According to bank officials talking to Reuters, Finn debit cards will come by mail for access to cash from 29,000 ATMs. The first tests of the new app will be for Apple users in the greater St. Louis area, where Chase currently has no branches.
Chase, with $2.56 trillion in assets, is the largest bank in the U.S. and hopes to grow larger, aided by Finn, as it rolls out to other U.S. cities and Android phone owners later this year — when mobile enrollment opens up for standard checking and savings accounts.
“Finn lets us reach new customers and new markets,” Thasunda Duckett, chief executive of Chase Consumer Banking, said in an interview. The app account, she said, “was built by millennials for millennials.”
Apart from being a tool to woo younger and hotly competed-for consumers, the new app will also give Chase an idea of how far the bank’s consumer deposit business can travel beyond the 23 states where it has branches.

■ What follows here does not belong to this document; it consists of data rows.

# Machine-learning estimates for known or invented materials

Task: estimate the ML-r2SCAN meta-GGA result for a neutral Bi vacancy defect in Y4Bi3Te (space group #166) (in the bismuth-rich limit).
Answer: variation of the total magnetic moment 0.02 Bohr magnetons

Task: estimate the ML-r2SCAN meta-GGA result for a neutral O vacancy defect in LiPaO3 (space group #167) (in the oxygen-rich limit).
Answer: variation of the total magnetic moment 0.02 Bohr magnetons

Task: estimate the ML-r²SCAN+U result for a neutral O vacancy in Ba3CoTa2O9 (space group P-3m1) (O-rich).
Answer: variation of the total magnetic moment 0.01 Bohr magnetons

Task: estimate the ML-r2SCAN meta-GGA result for a neutral Co vacancy defect in Co3Ir (space group #221) (in the cobalt-rich limit).
Answer: variation of the total magnetic moment -1.85 Bohr magnetons

Q: What does ML-r2SCAN meta-GGA give for a neutral In vacancy defect in Ac2CuInO6 (space group #14) (in the indium-rich limit)?
A: The variation of the total magnetic moment is 1.10 Bohr magnetons.

Task: estimate the ML-r2SCAN meta-GGA result for a neutral V vacancy in YVO4 (space group I41/amd) (V-rich).
Answer: variation of the total magnetic moment 1.02 Bohr magnetons

Q: What does ML-r2SCAN meta-GGA give for a neutral Ge vacancy defect in Zr5Ge4 (space group #62) (in the germanium-rich limit)?
A: The variation of the total magnetic moment is 0.00 Bohr magnetons.

Q: What does ML-r2SCAN meta-GGA give for a neutral O vacancy defect in Ba5Ge8O21 (space group #15) (in the oxygen-rich limit)?
A: The variation of the total magnetic moment is 0.00 Bohr magnetons.

Task: estimate the ML-r2SCAN meta-GGA result for a neutral O vacancy defect in BaNb10SiO19 (space group #173) (in the oxygen-rich limit).
Answer: variation of the total magnetic moment 0.00 Bohr magnetons

Task: estimate the ML-r2SCAN meta-GGA result for a neutral Al vacancy defect in La6BeAlVO14 (space group #25) (in the aluminum-rich limit).
Answer: variation of the total magnetic moment 1.05 Bohr magnetons

Task: estimate the ML-r2SCAN meta-GGA result for a neutral Cu vacancy in Sr2Cu2As3 (space group C2/m) (Cu-rich).
Answer: variation of the total magnetic moment 0.00 Bohr magnetons

Q: What does ML-r2SCAN meta-GGA give for a neutral Nb vacancy defect in TmNb7O19 (space group #188) (in the niobium-rich limit) (remark: 4f moments left out)?
A: The variation of the total magnetic moment is 1.06 Bohr magnetons.

Task: estimate the ML-r²SCAN+rVV10 result for a neutral O vacancy defect in C14H13P5OZn (space group #2) (in the oxygen-rich limit).
Answer: variation of the total magnetic moment -0.01 Bohr magnetons

Q: What does ML-r2SCAN meta-GGA give for a neutral O vacancy defect in Ba2ZnO3 (space group #62) (in the oxygen-rich limit)?
A: The variation of the total magnetic moment is 0.00 Bohr magnetons.

Q: What does ML-r2SCAN meta-GGA give for a neutral N vacancy defect in Sr5Si2N6 (space group #12) (in the nitrogen-rich limit)?
A: The variation of the total magnetic moment is 1.06 Bohr magnetons.

Task: estimate the ML-r2SCAN meta-GGA result for a neutral Sn vacancy in Y5VCu2Sn5 (space group P63/mcm) (Sn-rich).
Answer: variation of the total magnetic moment 0.11 Bohr magnetons

Task: estimate the ML-r2SCAN meta-GGA result for a neutral Mo vacancy defect in ZnMoO4 (space group #13) (in the molybdenum-rich limit).
Answer: variation of the total magnetic moment 0.02 Bohr magnetons

Task: estimate the ML-r²SCAN+rVV10 result for a neutral S vacancy defect in MgAl4S7 (space group #31) (in the sulfur-rich limit).
Answer: variation of the total magnetic moment 0.01 Bohr magnetons

Q: What does ML-r2SCAN meta-GGA give for a neutral Ir vacancy defect in CaHfIrSi2 (space group #119) (in the iridium-rich limit)?
A: The variation of the total magnetic moment is 0.00 Bohr magnetons.

Task: estimate the ML-r²SCAN+rVV10 result for a neutral Se vacancy in CaSe (space group P63mc) (Se-rich).
Answer: variation of the total magnetic moment 0.00 Bohr magnetons

Q: What does ML-r2SCAN meta-GGA give for a neutral Al vacancy defect in YIrAl (space group #62) (in the aluminum-rich limit)?
A: The variation of the total magnetic moment is 0.00 Bohr magnetons.

Q: What does ML-r²SCAN+U give for a neutral Ra vacancy defect in Ra2YCo3O7 (space group #10) (in the radium-rich limit)?
A: The variation of the total magnetic moment is 0.04 Bohr magnetons.

Q: What does ML-r2SCAN meta-GGA give for a neutral Au vacancy defect in gamma2-Zn3Au (in the gold-rich limit)?
A: The variation of the total magnetic moment is -0.01 Bohr magnetons.

Task: estimate the ML-r2SCAN meta-GGA result for a neutral Na vacancy defect in Na2HfO3 (space group #148) (in the sodium-rich limit).
Answer: variation of the total magnetic moment 1.01 Bohr magnetons

Q: What does ML-r2SCAN meta-GGA give for a neutral O vacancy defect in Gd2Pb2O7 pyrochlore (in the oxygen-rich limit)?
A: The variation of the total magnetic moment is 0.00 Bohr magnetons.

Task: estimate the ML-r2SCAN meta-GGA result for a neutral Pd vacancy defect in PdAu3Al2 (space group #12) (in the palladium-rich limit).
Answer: variation of the total magnetic moment 0.00 Bohr magnetons

Task: estimate the ML-r2SCAN meta-GGA result for a neutral S vacancy defect in Sb6P3Se2S (space group #12) (in the sulfur-rich limit).
Answer: variation of the total magnetic moment 0.01 Bohr magnetons

Q: What does ML-r2SCAN meta-GGA give for a neutral As vacancy defect in Zn2As (space group #225) (in the arsenic-rich limit)?
A: The variation of the total magnetic moment is 0.00 Bohr magnetons.

Q: What does ML-r²SCAN+rVV10 give for a neutral Pd vacancy defect in Cd2FeTe10Pd3 (space group #44) (in the palladium-rich limit)?
A: The variation of the total magnetic moment is 0.01 Bohr magnetons.

Q: What does ML-r²SCAN+U give for a neutral O vacancy defect in Pb2Cr3O8 (space group #186) (in the oxygen-rich limit)?
A: The variation of the total magnetic moment is 2.17 Bohr magnetons.

Q: What does ML-r2SCAN meta-GGA give for a neutral C vacancy defect in W2CAs (space group #194) (in the carbon-rich limit)?
A: The variation of the total magnetic moment is 0.00 Bohr magnetons.

Q: What does ML-r2SCAN meta-GGA give for a neutral O vacancy defect in CrTi2O (space group #65) (in the oxygen-rich limit)?
A: The variation of the total magnetic moment is 0.02 Bohr magnetons.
Output of a DFT surrogate for known or invented materials (not first-principles results).

ML-r²SCAN+rVV10 shifted to the HSE06 gap predicts that Pb3H4N3ORbS3 in P-1 has a birefringence at a wavelength of 589 nm of 0.40.

ML-r²SCAN+rVV10 shifted to the HSE06 gap predicts that triclinic In8KLi6RbTe16 in P-1 has a birefringence at a wavelength of 589 nm of 0.129.

ML-r²SCAN shifted to the HSE06 gap gives Nd3NiGaS7 in P63 a birefringence at a wavelength of 589 nm of 0.041.

ML-r²SCAN shifted to the HSE06 gap gives triclinic La2O6SiZn in P-1 a birefringence at a wavelength of 589 nm of 0.036.

ML-r²SCAN+rVV10 shifted to the HSE06 gap predicts that trigonal BiCs2SbSn2 in P3m1 has a birefringence at a wavelength of 589 nm of 0.91.

ML-r²SCAN shifted to the HSE06 gap with spin–orbit coupling gives rhombohedral Br8Ga2KLi in R3c a birefringence at a wavelength of 589 nm of 0.0096.

ML-r²SCAN+rVV10 shifted to the HSE06 gap predicts that triclinic C12H16LiW2O10 in P-1 has a birefringence at a wavelength of 589 nm of 0.32.

ML-r²SCAN+rVV10 shifted to the HSE06 gap gives Tl2AsH5 in Cmcm a birefringence at a wavelength of 589 nm of 0.57.

ML-r²SCAN shifted to the HSE06 gap gives orthorhombic GdH5Na2 in Cmcm a birefringence at a wavelength of 589 nm of 0.093.

ML-r²SCAN+U shifted to the HSE06 gap gives tetragonal Cl4F8Ga3KRb2 in P-4 a birefringence at a wavelength of 589 nm of 0.031.

ML-r²SCAN shifted to the HSE06 gap with spin–orbit coupling predicts that tetragonal Cu2GaPuSe4 in I-42m has a birefringence at a wavelength of 589 nm of 0.251.

ML-r²SCAN shifted to the HSE06 gap predicts that orthorhombic BaGa2O4 (barium gallate) in Imma has a birefringence at a wavelength of 589 nm of 0.025.

ML-r²SCAN shifted to the HSE06 gap predicts that rhombohedral IrLi7O6 in R3 has a birefringence at a wavelength of 589 nm of 0.69.

ML-r²SCAN+rVV10 shifted to the HSE06 gap gives triclinic Ga7InSe14Sn2 in P1 a birefringence at a wavelength of 589 nm of 0.103.

ML-r²SCAN+U shifted to the HSE06 gap gives triclinic La5O16Se4 in P1 a birefringence at a wavelength of 589 nm of 0.084.

ML-r²SCAN+rVV10 shifted to the HSE06 gap predicts that monoclinic C16H12MnN4O4 in C2/c has a birefringence at a wavelength of 589 nm of 0.36.

ML-r²SCAN shifted to the HSE06 gap with spin–orbit coupling gives monoclinic S3SbY in P21/m a birefringence at a wavelength of 589 nm of 0.55.

ML-r²SCAN+rVV10 shifted to the HSE06 gap gives triclinic F4Ge12H4I2O2 in P-1 a birefringence at a wavelength of 589 nm of 0.95.

ML-r²SCAN+U shifted to the HSE06 gap predicts that triclinic Ag4Hf4NO16W in P1 has a birefringence at a wavelength of 589 nm of 0.72.

ML-r²SCAN shifted to the HSE06 gap with spin–orbit coupling predicts that NaLiBi2C4O12 in C2/c has a birefringence at a wavelength of 589 nm of 0.212.

ML-r²SCAN+rVV10 shifted to the HSE06 gap predicts that triclinic AlGaSe2Te2Zn in P1 has a birefringence at a wavelength of 589 nm of 0.090.

ML-r²SCAN shifted to the HSE06 gap predicts that hexagonal F3Pb in P6322 has a birefringence at a wavelength of 589 nm of 0.060.

ML-r²SCAN+rVV10 shifted to the HSE06 gap gives Rb2KPuCl6 in P21/c a birefringence at a wavelength of 589 nm of 0.0077.

ML-r²SCAN+rVV10 shifted to the HSE06 gap gives monoclinic AgCuF10 in P21/c a birefringence at a wavelength of 589 nm of 0.77.

ML-r²SCAN+rVV10 shifted to the HSE06 gap gives rhombohedral Br2FLu in R3m a birefringence at a wavelength of 589 nm of 0.077.

ML-r²SCAN+rVV10 shifted to the HSE06 gap gives monoclinic Cl4F2RuTl2 in C2/m a birefringence at a wavelength of 589 nm of 0.225.

ML-r²SCAN+rVV10 shifted to the HSE06 gap gives orthorhombic GaISe in Pca21 a birefringence at a wavelength of 589 nm of 0.110.

ML-r²SCAN+rVV10 shifted to the HSE06 gap predicts that triclinic B5H6N10O in P-1 has a birefringence at a wavelength of 589 nm of 0.50.

ML-r²SCAN+U shifted to the HSE06 gap predicts that orthorhombic As2CaNiO9V in Pnma has a birefringence at a wavelength of 589 nm of 0.086.

ML-r²SCAN+U gives orthorhombic Cr4Nb2O9 in F222 a birefringence at a wavelength of 589 nm of 0.32.

ML-r²SCAN shifted to the HSE06 gap gives orthorhombic KPaPtS3 in Cmcm a birefringence at a wavelength of 589 nm of 1.38.

ML-r²SCAN shifted to the HSE06 gap predicts that triclinic BrClErLa4Se8Y in P-1 has a birefringence at a wavelength of 589 nm of 0.088.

Duckett’s team developed the Finn app after interviews with about 250 potential millennial customers. Those interviews led the mobile app to be developed around making controlling spending simpler and more intuitive.
Reports indicated that JPMorgan designed Finn from scratch, without relying on what FinTech companies have created.
“We always look at what is going on, but we led with what customers were telling us,” Duckett said.
JPMorgan did use outside firms, as it has developed applications for auto, mortgage and small business lending.